On 20/08/2013 2:54 a.m., Kinkie wrote:
On Mon, Aug 19, 2013 at 4:44 PM, Amos Jeffries <squ...@treenet.co.nz> wrote:
On 20/08/2013 12:56 a.m., Kinkie wrote:
Hi all,
Now that the matrix jobs feature has matured in jenkins, I'd like to
restructure the jobs we use for our continuous integration testing to
reduce their number.
I propose to use these jobs:
- X.Y-matrix -> gcc-only (for now), build a specific revision
- trunk-compilers-matrix -> uses a combination filter to test on any
unix-like platform using any available compiler (gcc, clang, icc, msvc
to come as soon as the windows port reaches stability)
- anybranch-wholefarm-matrix -> same as above, but with some
parameters (a branch to be used, whether to use ccache or not, and an
address to be notified).
Ideally trunk-compilers-matrix should replace most 3.HEAD-* jobs,
while anybranch-wholefarm-matrix can replace most experimental jobs
(after all, a patch is just a push to lp away).

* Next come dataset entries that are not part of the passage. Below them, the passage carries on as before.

Q: What does HSE06@PBE give for a 2D form of GeS4Sn [P2/m] (N = 2 layers)?
A: The VBM depth below vacuum is 7.0 eV.

Task: estimate the WC result for Mg2O3Zn (001) [Immm] (9.1-Å-thick slab).
Answer: VBM depth below vacuum 4.2 eV

Task: estimate the RPBE result for rocksalt SSr (110) [Fm-3m] (12.8-Å-thick slab).
Answer: VBM depth below vacuum 4.0 eV

Q: What does DFT (PBEsol) give for the (10-10) surface of wurtzite ZnSe [P63mc] (3.4 Å film)?
A: The VBM depth below vacuum is 5.7 eV.
Experimentally, ZnSe (F-43m) has an ionisation energy of 6.76 eV.

Q: What does r2SCAN meta-GGA give for the (001) surface of rock-salt PbSe [Fm-3m] (15.6 Å film)?
A: The VBM depth below vacuum is 4.6 eV.

Task: estimate the r2SCAN meta-GGA result for Al4GaSb5 (11-20) [R3m] (6.5-Å-thick slab).
Answer: VBM depth below vacuum 5.1 eV

Q: What does DFT (PBEsol) give for AlAs2Ga3Sb2 (11-20) [P3m1] (10.5-Å-thick slab)?
A: The VBM depth below vacuum is 4.9 eV.

Q: What does DFT (PBEsol) give for thortveitite-type In2O7Si2 (110) (10.4-Å-thick slab)?
A: The VBM depth below vacuum is 7.3 eV.

Q: What does revPBE+D3(BJ) give for AlN (110) [F-43m] (15.5-Å-thick slab)?
A: The VBM depth below vacuum is 5.5 eV.
Experiment gives AlN (P63mc) an ionisation energy of 9.5 eV (air-exposed epitaxial film, unchanged after sputter and anneal, synchrotron ARUPS).

Q: What does DFT (PBEsol) give for α-Al2O3 (0001) (6.6-Å-thick slab)?
A: The VBM depth below vacuum is 7.0 eV.

Q: What does PBE+D4 give for the (111) surface of antifluorite Rb2S [Fm-3m] (4.5 Å film)?
A: The VBM depth below vacuum is 2.8 eV.

Q: What does r2SCAN meta-GGA give for the (11-20) surface of Y2OTe2 [P-6m2] (6.0 Å film)?
A: The VBM depth below vacuum is 4.5 eV.

Q: What does HSE06@PBE give for the (100) surface of Al5P3As2 [Imm2] (7.9 Å film)?
A: The VBM depth below vacuum is 6.0 eV.

Q: What does DFT (PBEsol) give for the (100) surface of CdSn2O3 [C2/m] (13.7 Å film)?
A: The VBM depth below vacuum is 4.3 eV.

Task: estimate the DFT (PBEsol) result for the (100) surface of InAl2P2As [Imm2] (8.0 Å film).
Answer: VBM depth below vacuum 5.4 eV

Task: estimate the DFT (PBE) result for the (100) surface of SiSn [Pmm2] (10.7 Å film, hydrogen-capped).
Answer: VBM depth below vacuum 4.5 eV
Computed values

r2SCAN+rVV10 gives ordered Hf0.5Zr0.5GeO4 [Pmmm] a theoretical bandgap energy of 1.87 eV.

Computed values

Task: estimate the r2SCAN+rVV10 result for a (110)-oriented Cu2HgGeTe3S surface (Cm, No. 8) (outermost layer a half-occupied layer of Hg, subsurface Te).
Answer: average surface energy 0.48 J/m2 and mean direction-averaged surface stress (tensile positive) 0.2 N/m

Q: What does DFT (r2SCAN) give for a (100)-oriented Ba2Cu2O5 surface (Pna21, No. 33) (outermost layer O (out of BaO), subsurface Cu, Ba (out of BaO) and O, from the bulk band edges)?
A: The IP is 5.02 eV.

Task: estimate the hybrid DFT (HSE06) result for Cd on In's site next to Zn on In's site in zinc-blende InP (F-43m) (remark: the host may rearrange around Cd_In–Zn_In(0); Cd_In–Zn_In(-1) may not be converged).
Answer: acceptor ionization energy (0/-) 0.19 eV and Ec − ε(0/-) 1.16 eV

Q: What does hybrid DFT (HSE06) give for a (101)-oriented TlBF4 surface (Pnma, No. 62) (outermost layer Tl, subsurface 2 F, from the bulk band edges)?
A: The IP is 7.95 eV.

Task: estimate the r2SCAN with HSE06 band edges result for interstitial bismuth (Bi_i) in BaBi2O6 (P-31m, No. 162) (remark: further charges may be stable).
Answer: ε(3+/+) − Ev 2.18 eV and Ec − ε(3+/+) 0.64 eV

Q: What does r2SCAN with HSE06 band edges give for a fluorine-for-oxygen substitution (F_O) in K3MnCrO8 (R3m, No. 160) (at (0, 0, 0.87), Wyckoff 3a) (remark: further charges may be stable)?
A: The unpaired-spin count for q = +1 is 0.00 and the unpaired-spin count for q = 0 is 1.

Q: What does DFT (r2SCAN) give for a (102)-oriented CdBeO2 surface (I-42d, No. 122) (outermost layer O, subsurface Cd2Be2O2, from the bulk band edges)?
A: The E_vac − E_CBM is 4.43 eV.

Q: What does hybrid DFT (HSE06) give for a fluorine–fluorine defect pair (F_O–F_O) in anatase TiO2 (I41/amd, No. 141)?
A: The binding energy (isolated defects minus complex) for Fermi level at the host's own trapped hole's level is -0.06 eV, the binding energy (isolated defects minus complex) for EF at midgap is -0.06 eV, the binding energy (isolated defects minus complex) for EF at the CBM is -0.06 eV and the binding energy (isolated defects minus complex) for neutral pair from neutral constituents is -0.06 eV.

Q: What does r2SCAN+rVV10 with HSE06 band edges give for a vacancy on the sulfur sublattice (V_S) in Cu2Ga2Te3S (C2, No. 5) (remark: further charges may be stable)?
A: The unpaired-spin count for q = 0 is 0.00, the unpaired-spin count for q = -1 is 1 and the unpaired-spin count for q = -2 is 0.00.

Q: What does hybrid DFT (HSE06) give for Li on Ca's site in CaAg2SiSe4 (I222)?
A: The acceptor ionization energy (0/-) is 0.02 eV and the Ec − ε(0/-) is 0.78 eV.

Q: What does DFT (r2SCAN) give for a (103)-oriented Ti2Cu3 surface (I4/mmm, No. 139) (outermost layer a half-occupied layer of Cu, subsurface Ti, Cu and Cu)?
A: The E_vac − EF is 3.97 eV.

Task: estimate the DFT (r2SCAN) result for the (111) surface of Cu2MnIn (Fm-3m) (ending in half a plane of In over Cu).
Answer: displacement of surface indium atoms away from the middle of the slab -0.12 angstrom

Computed values

Compound  Symmetry  Case  Functional  Remark  Result
a-HfO₂ (6.7 OH/nm²)  -  reaction O-[C4H12NSi]* + HfCp2Me2 → O-Hf(C5H5)2Me* + [C4H12NSi]Me (HfCp2Me2 = bis(cyclopentadienyl)dimethylhafnium) at a full inhibitor layer of bis(dimethylamino)dimethylsilane (bound by SiMe2(NMe2)2 + H* → SiC4H12N* + C2H7N; 1.7 per nm²), less one molecule per cell,, slab cell with a surface area of 1.19 nm²  optB88-vdW//r2SCAN+rVV10  not checked against measurements; an unconfirmed saddle; one patch of a glass that a learned potential made; other bonds change too  ΔE‡ relative to the separated reactants 1.42 eV; transition-state energy relative to the adsorbed state 2.78 eV
bare Ru(0001)  -  reaction Ru(dmbd)(CO)3 → Ru(dmbd)(CO)2* + CO* (Ru(dmbd)(CO)3 = tricarbonyl(2,3-dimethylbutadiene)ruthenium) at a full inhibitor layer of 3-hexyne (bound by hexyne → C6H9* + ½ H2; 3.2 per nm²), 1.57 nm² cell, gas at 10 Pa  transition-state theory on rev-vdW-DF2//r2SCAN+rVV10  not checked against measurements; with estimated vibrations  log10 of the net rate per site in s⁻¹ at 150 °C, ignoring competing reactions -22.4; log10 of the net rate per site in s⁻¹ at 250 °C, ignoring competing reactions -18.7; log10 of the net rate per site in s⁻¹ at 350 °C, ignoring competing reactions -16.1
otherwise H-terminated Si(001)-(2×1) with rebonded SB steps  -  reaction SiH2(g) → SiH2* (addition to dangling bonds; the Si atom bridges the two sites) at two neighbouring rebonded atoms at a step's foot (bare Si and bare Si), lateral cell area of 4.73 nm²  RPBE//r2SCAN+rVV10  not checked against measurements; a structure isn't fully relaxed  overall reaction energy, from the separated reactants to the product -3.57 eV
amorphous phase of InGaZnO₄ (270 K/ps quench)  -  24 Ga atoms, sample 4, generated by quenching, no defect introduced  LAK on r2SCAN geometries  such values missed their lab check; a learned potential made the glass  absolute gallium-71 quadrupolar coupling C_Q averaged over all gallium atoms 15.3 MHz; mean absolute ⁷¹Ga quadrupolar coupling constant C_Q over the 12 sites coordinated by 4 O atoms 15.6 MHz; mean absolute ⁷¹Ga quadrupolar coupling constant C_Q over the 11 sites coordinated by 5 O atoms 14.2 MHz
alpha-quartz SiO2  P3221  Ga on Si's site next to P on Si's site, charge -1, spin 1/2, about C1 symmetry  PBEsol on HSE06 geometries  this charge is never the stable one  sum of Ga atomic spin populations 0.00 electrons; sum of O atomic spin populations 0.49 electrons; sum of P atomic spin populations 0.49 electrons; sum of Si atomic spin populations 0.02 electrons
clean (110) surface of molybdenum  -  reaction MoOF4 → MoOF3* + F* at a full inhibitor layer of butanethiol (bound by BuSH → C4H9S* + ½ H2; 5.9 per nm²), slab cell with a surface area of 1.54 nm²  optB88-vdW//r2SCAN+rVV10  not checked against measurements; the inhibitors move aside, over an unknown barrier  adsorbed-product state energy with respect to the isolated reactants -1.20 eV
dissociative electron attachment to gas-phase Ru(CO) giving Ru⁻ + CO  -  -  r2SCAN-D4//ωB97X-D3(BJ)  not checked against measurements; an atom's spin-orbit lowering may be too small  thermochemical threshold at 0 K 1.58 eV
the reaction Ir(C2H4)2Cp(g) + 5/2 H2(g) → Ir(s) + 9/2 C2H4(g)  -  -  optB88-vdW//rev-vdW-DF2  this method missed its lab check, putting depositions too far uphill  electronic energy change of the reaction, ΔE -0.33 eV; ΔG_rxn (200 °C, each gas at 1 bar) -1.30 eV; ΔG_rxn (300 °C, each gas at 1 bar) -1.55 eV; ΔG_rxn (400 °C, each gas at 1 bar) -1.79 eV
cubic C  Fd-3m  magnesium substitutional, charge -1, spin 1/2, about C3v symmetry, nucleus: C with 4 C at 1.52 to 1.54 Å, 3.68 Å from the atom with the most spin, mean of 3 alike  r2SCAN on HSE06 geometries  -  net unpaired spin inside the atomic Voronoi polyhedron 0.010 electrons
clean m-ZrO₂(-111)  -  Cl atom (in Cl2Hf; bonded to Hf, and to Zr of the surface) of the adsorbed product of the step HfCl3* → HfCl2* + Cl* (earlier: HfCl4 dissociates at its bond to Cl), at a coverage of 0.75/nm²  r2SCAN on r2SCAN+rVV10 geometries  the product may have lower forms  Cl Bader charge (ground state) -0.70 e; Cl Bader charge (core-hole state, incl. hole charge) 0.03 e; change in adsorbate Bader electron population from the ground state to the core-hole state (overestimates electron transfer) 0.23
a single Ni adatom on bare TiN(111), ending in Ti  -  -  r2SCAN+rVV10  this method missed its lab check on barriers; the program warned about an electronic state; the slab's magnetism may be an artefact  ΔE_hop, easy direction 0.138 eV
hydrogen impurity at the CSL Σ5 (210)[001] symmetric tilt boundary in fcc rhodium  -  1 solute atom per 0.81 nm²  r2SCAN  not checked against measurements; the host has moments that may be an artifact  solute segregation energy at the fracture surface, lowest-energy site of both surfaces, relative to an interstitial site in bulk Rh (negative means attraction to the surface) -0.89 eV
β-Ga₂O₃ twin boundary with twin plane (-203)  -  -  r2SCAN  not checked against measurements; may depend on the cell's size  W_sep (work of separation) 1.74 J/m2
cubic Cu  Fm-3m  Ta-H pair (Ta on Cu's site and interstitial H), 108-site supercell, pair separation 1.91 Å, 3 common host neighbors, H coordinated by 3 Cu  r2SCAN  not checked against measurements  binding energy E_b (positive values indicate an attractive interaction) -0.059 eV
{"compound": "Th at the Σ7 (321)[-111] symmetric tilt grain boundary in fcc Ir", "system": "one solute atom per 0.83 nm²", "method": "r²SCAN", "remark": "this method missed its lab check", "lowest segregation energy, referenced to a substitutional site in bulk Ir (negative values favour segregation) [eV]": -2.26}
{"formula": "TiGe (titanium germanide)", "sg": "Pnma", "case": "on the lattice of ZrGe", "xc": "hybrid DFT (HSE06)", "computed energy band gap [eV]": 0.00}
{"formula": "Ag3H2F", "sg": "I4/mmm", "xc": "DFT (PBEsol)", "volume per atom [Å^3/atom]": 12.6}
{"formula": "Li4CuNBrCl", "sg": "Imm2", "case": "-0.5% biaxial strain in the (010) plane", "xc": "PET-OMat-S+D3(BJ) (machine-learned potential)", "strain energy per atom [meV per atom]": 0.255, "mean in-plane stress σ∥ (positive = tensile) [GPa]": -0.539}
{"formula": "MgZn2Se3", "sg": "Cmc21", "case": "on the lattice of MgZn2S3", "xc": "r²SCAN+D3(BJ)", "average high-frequency dielectric constant": 5.532, "orientationally averaged refractive index in the long-wavelength limit": 2.352}
{"formula": "intermetallic MgTi5", "sg": "P-6m2", "xc": "WC", "DOS near EF (about ±0.2 eV) [states/eV per atom]": 1.013}
{"formula": "RaTiO3 (radium titanium oxide)", "sg": "Pm-3m", "xc": "DFT (LDA)", "frequency of the lowest Γ-point optical mode (negative values denote imaginary frequencies) [1/cm]": -230.5, "average high-frequency dielectric constant": 7.080, "orientationally averaged refractive index in the long-wavelength limit": 2.661, "optical birefringence (extraordinary minus ordinary)": 0.000}
{"formula": "YScCu2Ga2", "sg": "P-3m1", "xc": "hybrid DFT (HSE06)", "compression modulus [GPa]": 90}
{"formula": "Heusler VNi2Ga", "xc": "DFT (PBEsol)", "frequency of the lowest Γ-point optical mode (negative values denote imaginary frequencies) [1/cm]": 134.1}
{"formula": "intermetallic CuInSn", "sg": "F-43m", "xc": "DFT (PBEsol)", "formation energy [eV atom⁻¹]": -0.03}
{"formula": "SrTeF6", "sg": "Fm-3m", "case": "on the lattice of CaTeF6", "xc": "DFT (PBEsol)", "computed energy band gap [eV]": 4.34}
{"formula": "Cs2SiP2", "sg": "Ibam", "xc": "DFT (PBEsol)", "remark": "without LO-TO splitting", "highest Γ-point phonon frequency [1/cm]": 471}
{"formula": "intermetallic Ti6HfNb2In3", "sg": "Cmmm", "case": "-2.4% biaxial strain in the (001) plane", "xc": "DFT (r2SCAN)", "frequency of the lowest Γ-point optical mode (negative values denote imaginary frequencies) [1/cm]": 26.53}
{"formula": "Ba3Au2Zn2As4 (barium gold zinc arsenide)", "sg": "P-3m1", "xc": "BEEF-vdW", "C44 [GPa]": 25.04, "Voigt-Reuss-Hill Poisson ratio ν_VRH": 0.254, "longitudinal wave velocity of the polycrystalline aggregate [km s⁻¹]": 3.492, "transverse sound velocity vt of the polycrystalline aggregate [km s⁻¹]": 2.004, "Debye temperature derived from elastic moduli [K]": 219.7}
{"formula": "Cs3TaSeTe3", "sg": "R3m", "xc": "DFT (r2SCAN)", "reciprocal of the direction-averaged inverse hole effective mass [mₑ]": 1.199}
{"formula": "MgSc3O (magnesium scandium oxide)", "sg": "Pmmm", "xc": "DFT (r2SCAN)", "cell length a [Å]": 3.310, "b [Å]": 4.329, "c-axis length [Å]": 6.493, "mass density [g/cm³]": 3.127, "mean distance to the closest neighbouring atom [Å]": 2.412}
{"formula": "Rb2AuCuSe2", "sg": "C2/m", "case": "+2% uniaxial strain along [001], other dimensions held", "xc": "SevenNet-0 (machine-learned potential)", "strain energy per atom [meV per atom]": 1.382, "applied uniaxial stress (σ > 0 for tension) [GPa]": 0.625}
{"formula": "Mg7Se2Te5", "sg": "R3m", "xc": "DFT (r2SCAN)", "reciprocal of the direction-averaged inverse hole effective mass [mₑ]": 0.620}
{"formula": "intermetallic NbMo4Pt2Cu", "sg": "P-4m2", "xc": "DFT (PBEsol)", "frequency of the lowest Γ-point optical mode (negative values denote imaginary frequencies) [1/cm]": 85.72}
{"formula": "MoCo", "sg": "P4/mmm", "case": "on the lattice of MoIr", "xc": "optB88-vdW", "computed energy band gap [eV]": 0.00}
{"formula": "Pb4ZnS3Se2", "sg": "R3m", "xc": "MS-B86bl", "volume per atom [Å^3/atom]": 26.3}
{"formula": "In7As4Sb3", "sg": "R3m", "xc": "DFT (PBEsol)", "remark": "metallic, and in good metals electrons carry most of the heat; the lattice part leaves out scattering by electrons, so may be too high", "frequency of the lowest Γ-point optical mode (negative values denote imaginary frequencies) [1/cm]": 20.99, "direction-averaged lattice contribution to the thermal conductivity at 300 K [W/m-K]": 7.553, "basal-plane (⊥ c) lattice thermal conductivity at T = 300 K [W/m-K]": 8.149, "average κL at 300 K (isotopically pure) [W/m-K]": 7.572}
{"formula": "intermetallic Ta3Ga", "sg": "Pm-3n", "xc": "DFT (PBEsol)", "DOS near EF (about ±0.2 eV) [states/eV per atom]": 1.405}
{"formula": "CaSiTeO6", "sg": "P-6c2", "case": "+4.5% uniaxial strain along [0001], other dimensions held", "xc": "HSE06+BSE", "lowest direct exciton binding energy [eV]": 1.170, "energy of the first bright exciton [eV]": 4.618, "real part of the complex refractive index at 589 nm with excitonic effects": 1.884}
{"formula": "intermetallic TaFeNiGa", "sg": "I-4m2", "xc": "DFT (PBEsol)", "DOS near EF (about ±0.4 eV) [states/eV per atom]": 0.701, "spin polarization near the Fermi level [%]": -0.66, "highest zone-center phonon frequency of the computed cell [1/cm]": 246.8, "largest local magnetic moment (spin contribution) [Bohr magnetons]": 1.049}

The only nonmatrix
jobs that would remain are
- coverity-submit
- mswin
- possibly some support jobs
What do you think?
I plan to go ahead on Aug 25th, unless there are no objections.
Thanks!
We have several problems with the existing matrix jobs before it makes much
sense to use them this widely:
* at the top level it appears that the stable releases are failing to build
(red icon) if any one of the test nodes fail.
* there is no soft-fail type indication when a failure was with Jenkins
infrastructure.
Have the matrix support advanced far enough to resolve those issues for us
yet?
Not really.
Some advance was made with the Elastic Axis plugin (skip over
disconnected nodes) but that plugin can't be used due to other bugs.
Then the reason we had for 3.HEAD builds being separated still stands -
we need to easily and clearly see which OS to target bug fixing towards.
I am happy for the compiler-specific builds to be matrix'd though so at
most we have one 3.HEAD job per OS indicating whether it builds on all
compilers that systems users will be using.
They currently provide a false impression of instability and prevents us
testing all stable versions against all nodes simply because the newer nodes
will be for OS which the stable was never coded to build on properly (ie 3.1
wont build on FreeBSD 9/10 after compiler changes). It would be good to have
such a picture of the versions buildability but I hope we can avoid giving
the impression that none of our stables ever work.
I think it may be worth a try, but not removing the existing jobs until the
new ones have a proven record of usefulness.
How about dropping only relatively rare configurations? e.g. icc,
ALPHA-PATCH, old FreeBSD variants? That'd already go a long way
towards simplification without losing sight of the big picture.
The only reason ALPHA-PATCH are not a matrix is that I could not find a
way to propigate the uploaded file to all the matrix sub-jobs. It got
uploaded and applied on the keystone build but the others all ran
without the patch, with the obvious useless results.